The saying is true, you get what you pay for, especially when it comes to digital projects. When someone gives you a price that seems too good to be true, there's a good chance that the next iteration of your project is going to be much more - leaving you to have to decide to pay more or leave your project as is. Elias Slater from Stauffer gives an overview of what the real cost for a low priced project bid really is.
Video Transcript:
Elias Slater, Stauffer: “Well, I wanted to add to the previous question, which I guess kind of ties into this. If you go with the 10 buck guy, you can get a good deal once and that’s great and you can get a product out launched, version one, we are out, awesome, we got a sweet deal on this. And that solves a lot of the studio side of things. So you get your version one product out and everybody is happy but things are updating constantly. You can’t just go with version one. You got to iterate and that’s when the pain point really comes in and that’s when it turns out to be a sour deal and it’s a lose-lose for everybody if you go with a guy who’s underbid. You’ll get an aggressive developer agency third party that is excited to get a foot in the door and they’ll burn the midnight oil for you and do a really good job to get that thing out.

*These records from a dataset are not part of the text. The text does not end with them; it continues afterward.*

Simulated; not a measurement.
{"formula": "InRhI6", "space_group": "C2", "property": "effective masses", "method": {"name": "r²SCAN+rVV10 without spin–orbit coupling or phonons, as the bare bands' conductivity masses, averaged over each edge's carriers at 300 K", "program": "The DFT code and BoltzTraP2 26.3.1", "known_error": "We have no test on the edges of a gap that may lie between d levels, whose masses depend strongly on the functional."}, "notes": ["The layers lie in the ab plane.", "A carrier's mass is the harmonic mean over directions.", "The distance to the next band is the least at one k-point, among the states within 0.1 eV of the edge.", "Spin–orbit coupling on its heavy atoms can change the masses markedly.", "Coordinates of k are in the reciprocal axes of the conventional cell.", "The remaining notes are on the crystal's structure and ground state.", "In our tests on compounds of Rh, Ir, Pd, Pt or Au with oxygen or a halogen, the gap in r²SCAN+rVV10 was typically 30 to 50% narrower than HSE06's, which may itself be too wide.", "With spin–orbit coupling a gap in r²SCAN+rVV10 is usually too narrow, so it needn't be nearer the real one than the gap without."], "structure": {"cell": {"a": 7.084, "b": 12.219, "c": 7.026, "beta": 108.83}, "sites": [["In", "2a", 0, 0, 0], ["Rh", "2a", 0, 0.6662, 0], ["I", "4c", 0.2258, 0.8206, 0.2411], ["I", "4c", 0.2311, 0.5132, 0.239], ["I", "4c", 0.2319, 0.6653, 0.7647]], "relaxed_in": "r²SCAN+rVV10", "starting_structure": "a guess, made by putting other elements into another crystal's structure, and relaxing or resizing it with learned potentials"}, "values": {"electron_mass_mₑ": 1.4, "electron_masses_by_direction_mₑ": {"at 6° from [101]": 0.81, "along b": 1.4, "at 6° from [10−1]": 4.8}, "electron_mass_within_layers_mₑ": 1.7, "electron_density_of_states_mass_mₑ": 3.3, "effective_density_of_conduction_states_at_300_K_per_cm3": 1.5e+20, "conduction_bottom_at": "zone-boundary point k = (0.5, 0.5, 0)", "distance_to_the_next_conduction_band_eV": 0.13, "hole_mass_mₑ": 2.0, "hole_masses_by_direction_mₑ": {"along [101]": 0.93, "along b": 3.6, "along [10−1]": 8.3}, "hole_mass_within_layers_mₑ": 2.7, "hole_density_of_states_mass_mₑ": 4.3, "effective_density_of_valence_states_at_300_K_per_cm3": 2.2e+20, "valence_top_at": "zone-boundary point k = (0, 1, 0)", "distance_to_the_next_valence_band_eV": 0.14}, "ground_state": {"method": "r²SCAN+rVV10", "program": "dft", "energy_above_hull_meV_per_atom": 3, "magnetic_order": "none"}, "run_times": {"this_property": ["r²SCAN+rVV10 single point with band energies, 5 runs (8 atoms, 36 k-points): from 11 s (bands at 64 k-points) to 47 s (bands at 272 k-points) on 16 vCPUs, summing to 2.2 min.", "BoltzTraP2, band interpolation and Boltzmann transport (8 atoms, 7 bands, 596 irreducible k-points): 7 s on 4 vCPUs (AMD EPYC).", "Together these used 36 vCPU-minutes."]}}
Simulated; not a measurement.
{"formula": "DyBiBr6", "space_group": "C2", "property": "band gap", "method": {"name": "HSE06, without phonons or spin–orbit coupling, but for the values that name the coupling", "program": "our DFT code", "known_error": "In our tests on 56 compounds of Tl, Pb or Bi, HSE06 without spin–orbit coupling missed the measured gap by 0.5 eV on average, and was usually too wide."}, "notes": ["HSE06's band edges were sought on its k-mesh, at points where the ground state's bands lie at or near their edges, and where its own levels pointed to a narrower gap. So a place that symmetry doesn't fix is usually taken from those bands, and is only rough.", "Real 4f levels can lie within the gap, and absorb light below it.", "In our tests on 16 gaps under 4 eV, HSE06 with the coupling was 0.2 eV narrower than measured on average, and it can be 1 eV narrower in an ionic crystal.", "Coordinates of k are in the reciprocal axes of the conventional cell.", "The remaining notes are on the crystal's structure and ground state.", "Dy is calculated as trivalent, with its 4f electrons held in the core, so their moment and levels are left out. Its PAW file is pslibrary's, regenerated with an added f projector that was set by agreement with VASP.", "The ground state's values with spin–orbit coupling are our DFT code's without it, plus the changes that VASP finds in r²SCAN, since our DFT code can't add it with our PAW files that hold 4f electrons in the core."], "caution": "The crystal's structure or ground state is in some doubt; see the notes after the results.", "values": {"band_gap_eV": 4.39, "gap_type": "indirect", "valence_top_at": "near k = (0.21, 0, 0.24)", "conduction_bottom_at": "zone-boundary point k = (0.5, 0.5, −0.5)", "least_direct_gap_eV": 4.44, "least_direct_gap_at": "near k = (0.21, 0, 0.24)"}, "structure": {"cell": {"a": 7.112, "b": 12.305, "c": 6.774, "beta": 110.33}, "sites": [["Dy", "2a", 0, 0, 0], ["Bi", "2a", 0, 0.6673, 0], ["Br", "4c", 0.2403, 0.0029, 0.7498], ["Br", "4c", 0.2372, 0.8377, 0.2567], ["Br", "4c", 0.2511, 0.6598, 0.7482]], "relaxed_in": "r²SCAN+rVV10", "starting_structure": "a calculated one from the Open Quantum Materials Database"}, "ground_state": {"method": "r²SCAN+rVV10", "program": "our DFT code", "energy_above_hull_meV_per_atom": 1, "band_gap_eV": 3.91, "magnetic_order_without_4f_moments": "none"}, "notes_on_the_results": {"notes": ["The gap with spin–orbit coupling is HSE06's, less the 1.05 eV that the coupling takes from the gap in VASP's r²SCAN on this structure. That is only an estimate, and may be too wide, since VASP's band edges weren't searched for. The least direct gap with it is estimated in the same way. The coupling can't be added in our DFT code, since our PAW files with 4f electrons in the core are only scalar-relativistic.", "The remaining notes are on the crystal's structure and ground state.", "The ground state's band edges weren't searched for again with spin–orbit coupling, so its gap with that may be too wide."]}, "run_times": {"this_property": ["Our DFT code, HSE06 single point with band energies (8 atoms, 3×3×3 k-mesh, bands at 8 k-points): 57 s on 16 vCPUs (AMD EPYC)."]}}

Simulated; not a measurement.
{"formula": "LiTaO3", "space_group": "P2_13", "property": "orbital make-up of the electronic states", "method": {"name": "r²SCAN, with Löwdin's projections of the states", "program": "our DFT code", "known_error": "In our tests on 61 crystals, our DFT code and VASP agreed within 0.05 eV on a centre and 1 point on a share nine times in ten, but another choice of orbitals often changes a share by 10 to 60% of itself, and typically moves a centre by 0.1 eV, or by 0.3 for an early metal's d and 0.7 for a metal's p."}, "notes": ["Our DFT code projects the states on free atoms' orbitals, made orthogonal by Löwdin's method, and our own script averages over energy, so counts and shares are approximate.", "A shell's centre is the mean energy of the middle 80% of its filled states, over all its element's atoms, and its marks are the means around their 10% and 90% points. Its count includes its share of the bonds, so a formally empty shell has one too.", "What a shell has below the lowest energy that is counted, as in the 2s bands of N, O and F, is left out, so its count can be short.", "Energies are from the valence-band top, and states are counted down to −12 eV. A shell may have gaps between its marks, so its centre is a mean and needn't be a level. Weight in a distant band can pull a mark far out, and the centre too.", "The shares of the highest filled and the lowest empty state are means over any states that are degenerate with them. Those within 0.3 eV can differ, since a flatter band nearby can outweigh that state.", "The rest of the states lies in shells that aren't named, such as most elements' outer s, or in no orbital, as between the atoms. Most metals' empty p shells aren't projected on, so their neighbours' counts and shares take in part of that weight.", "These states are calculated without spin–orbit coupling, which would split Ta 5d.", "The remaining notes are on the crystal's structure and ground state.", "In a wide-gap oxide of Ti, V, Nb, Ta, Mo or W, the gap in r²SCAN is typically 0 to 15% below the measured edge of absorption, by our tests."], "values": {"filled_shells": {"Ta 5d": {"electrons_per_atom": 2.3, "centre_eV": -3.72, "lower_mark_eV": -5.0, "upper_mark_eV": -1.6}, "O 2p": {"electrons_per_atom": 5.0, "centre_eV": -2.25, "lower_mark_eV": -4.6, "upper_mark_eV": -0.3}}, "shares_within_0.3_eV_of_the_valence_band_top_percent": {"O 2p": 97, "Ta 5d": 1, "the rest": 2}, "shares_within_0.3_eV_of_the_conduction_band_bottom_percent": {"Ta 5d": 81, "O 2p": 14, "the rest": 6}, "shares_of_the_highest_filled_state_percent": {"O 2p": 98, "Ta 5d": 1, "the rest": 1}, "shares_of_the_lowest_empty_state_percent": {"Ta 5d": 83, "O 2p": 13, "the rest": 5}}, "structure": {"cell": {"a": 5.975}, "sites": [["Li", "4a", 0.3757, 0.3757, 0.3757], ["Ta", "4a", 0.084, 0.084, 0.084], ["O", "12b", 0.0061, 0.2781, 0.3512]], "relaxed_in": "r²SCAN", "starting_structure": "a calculated one from the Alexandria database"}, "ground_state": {"method": "r²SCAN", "program": "our DFT code", "energy_above_hull_meV_per_atom": 48, "magnetic_order": "none"}, "notes_on_the_results": {"notes": ["The remaining notes are on the crystal's structure and ground state.", "The crystal lies 48 meV per atom above another structure of this formula, a measured one (COD 2101846) in space group R3c."]}, "run_times": {"this_property": ["Our DFT code, r²SCAN single point with density of states (20 atoms, 5×5×5 k-mesh, 10×10×10 k-mesh for the density of states): 20 s on 16 vCPUs (AMD EPYC)."]}}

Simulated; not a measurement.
{"formula": "LuVO4", "space_group": "I4_1/amd", "property": "the optical frequencies, with the atoms that move in each", "method": {"name": "lattice dynamics at Γ, starting from the crystal as relaxed in HSE06", "program": "our DFT code", "run_in": "HSE06", "as_run": ["Our DFT code calculated the vibrations at Γ by perturbation theory in HSE06, for the relaxed crystal. The force constants come from a coarser k-mesh than usual, and are corrected by the change that r²SCAN shows between the two."], "in_general": "The harmonic frequencies at the zone centre of the primitive cell are calculated in the ground state's own method and magnetic order, for a metal or an insulator. They leave out the longitudinal shift, anharmonicity and the rest of the zone, so they can't show that a crystal is stable. Against 15 or more crystals' measurements, r²SCAN's and HSE06's highest frequency was typically 2 or 3% off, more if soft. Our DFT code gives the force constants, or VASP the forces on displaced atoms, from which our own scripts take them. The scripts impose the crystal's symmetry and the acoustic sum rule, and find the modes."}, "notes": ["Our DFT code calculated the vibrations at Γ by perturbation theory in HSE06, for the relaxed crystal. The force constants come from a coarser k-mesh than usual, and are corrected by the change that r²SCAN shows between the two."], "values": {"lowest_optical_vibration_at_Γ_in_cm⁻¹": 105, "highest_vibration_at_Γ_without_the_longitudinal_shift_in_cm⁻¹": 945}, "structure": {"origin_choice": 2, "cell": {"a": 7.035, "c": 6.21}, "sites": [["Lu", "4a", 0, 0.75, 0.125], ["V", "4b", 0, 0.25, 0.375], ["O", "16h", 0, 0.0647, 0.2009]], "relaxed_in": "HSE06", "starting_structure": "a measured one from the Crystallography Open Database"}, "notes_on_the_results": {"notes": ["Optical vibrations at Γ in cm⁻¹, each with the element that has the largest share of its kinetic energy: 105 (×2, 87% Lu), 109 (100% O), 113 (97% Lu), 163 (×2, 83% O), 177 (×2, 35% Lu), 186 (50% O), 194 (100% O), 241 (×2, 55% O), 243 (×2, 95% O), 265 (52% O), 275 (100% O), 321 (×2, 82% O), 368 (100% O), 385 (100% O), 405 (×2, 87% O), 453 (66% O), 463 (100% O), 499 (79% O), 805 (×2, 67% O), 832 (61% O), 843 (68% O), 865 (×2, 70% O), 926 (100% O), 945 (100% O). In a polar crystal these are the transverse frequencies.", "Each element's frequency in cm⁻¹, if one of its atoms moved in every primitive cell, all in step, with the other atoms held, as a root mean square over sites and directions: Lu 129, V 526 and O 512. The root mean square of all the frequencies at Γ, with the three acoustic ones as zero, is 473 cm⁻¹."]}, "run_times": {"this_calculation": ["Our DFT code, HSE06 DFPT Γ-point phonons with their ground state (12 atoms, 32 k-points): 1.7 min on 16 vCPUs (AMD EPYC).", "Our DFT code, r²SCAN DFPT Γ-point phonons with their ground state, 2 runs (12 atoms): 43 s (32 k-points) and 63 s (4×4×4 k-mesh) on 4 vCPUs (Intel Xeon Platinum 8488C).", "Together these used 34 vCPU-minutes."]}}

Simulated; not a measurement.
{"formula": "K2Mg(CO3)2", "space_group": "R-3m", "property": "relaxed structure and ground state", "method": {"name": "revPBE", "program": "dft", "in_general": "The crystal is relaxed with density functional theory in a plane-wave PAW code, using revPBE, a GGA functional, with spin. DFT starts from a learned potential's guess (PET-MAD or PET-OMat) where that lies near the starting structure, and from the starting structure too where the guess goes far. A few collinear magnetic orders are tried wherever a moment survives, and the relaxation keeps the starting symmetry unless such an order lowers it. All this is at 0 K, for perfectly ordered crystals, without zero-point energy, spin–orbit coupling, a Hubbard U or long-range dispersion forces."}, "structure": {"cell": {"a": 5.264, "c": 18.597}, "sites": [["K", "6c", 0, 0, 0.2151], ["Mg", "3a", 0, 0, 0], ["C", "6c", 0, 0, 0.4007], ["O", "18h", 0.1429, 0.8571, 0.5979]], "relaxed_in": "revPBE", "starting_structure": "a calculated one from the Materials Project", "before_relaxation": {"space_group": "R-3m", "cell": {"a": 5.16, "c": 17.102}, "sites": [["K", "6c", 0, 0, 0.2105], ["Mg", "3a", 0, 0, 0], ["C", "6c", 0, 0, 0.4041], ["O", "18h", 0.1446, 0.8554, 0.5947]]}}, "values": {"volume_Å3_per_atom": 13.52, "density_g_per_cm3": 2.48, "formation_energy_eV_per_atom": -1.77, "band_gap_eV": 4.18, "least_direct_gap_eV": 4.18, "magnetic_order": "none"}, "notes_on_the_results": {"notes": ["Relaxed K₂Mg(CO₃)₂: space group R-3m, 11 atoms in the primitive cell, 13.52 Å³ per atom, 2.48 g/cm³", "Neighbours: K has 9 O (6 at 2.80 and 3 at 3.23 Å) and 4 C (3 at 3.18 and 1 at 3.45 Å) [3 more O at 3.71 Å]. Mg has 6 O at 2.16 Å [MgO₆ octahedron]. C has 3 O at 1.30 Å and 4 K (3 at 3.18 and 1 at 3.45 Å). O has 1 C at 1.30 Å, 1 Mg at 2.16 Å and 3 K (2 at 2.80 and 1 at 3.23 Å). The shortest K–K distance is 3.53 Å and K–Mg 3.75 Å.", "The strongest bonds, judged by their lengths, form a three-dimensional network, which would be layers without the K–O bonds of 3.23 Å or more.", "Formation energy: −1.770 eV per atom, from bcc K (space group Im-3m), hcp Mg (space group P6_3/mmc), graphite (space group P6_3/mmc) and O₂ molecules.", "Magnetism: no moments survive from a start with parallel spins.", "Band gap (revPBE): 4.18 eV, direct, at Γ."]}, "run_times": {"this_calculation": ["revPBE single point, 2 runs (11 atoms): 5 s (245 k-points) and 7 s (108 k-points, spin-polarised) on 4 vCPUs (AMD EPYC).", "revPBE relaxation, 2 runs (11 atoms, 108 k-points): 4 s (2 steps) and 9 s (8 steps) on 4 vCPUs (AMD EPYC).", "revPBE single point with band energies, 2 runs (11 atoms, 108 k-points): 5 s (bands at 13 k-points) and 9 s (bands at 60 k-points) on 4 vCPUs (AMD EPYC).", "Together these used 2.6 vCPU-minutes."]}}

But, then when you want to iterate they are like, ‘we lost our pants on this. We gotta get some more money. We gotta recoup this.’ And then we’ve gotten into a situation bunch of times where we are stuck and we have a lot of version one products out there that sit on the shelf.”
Jose Caballer, The Skool: “Wow that’s an interesting insight. So when you budget for a project, you should budget for the long term and all the iterations. You are not buying a washing machine is what you are saying? You are actually buying a long-term relationship.”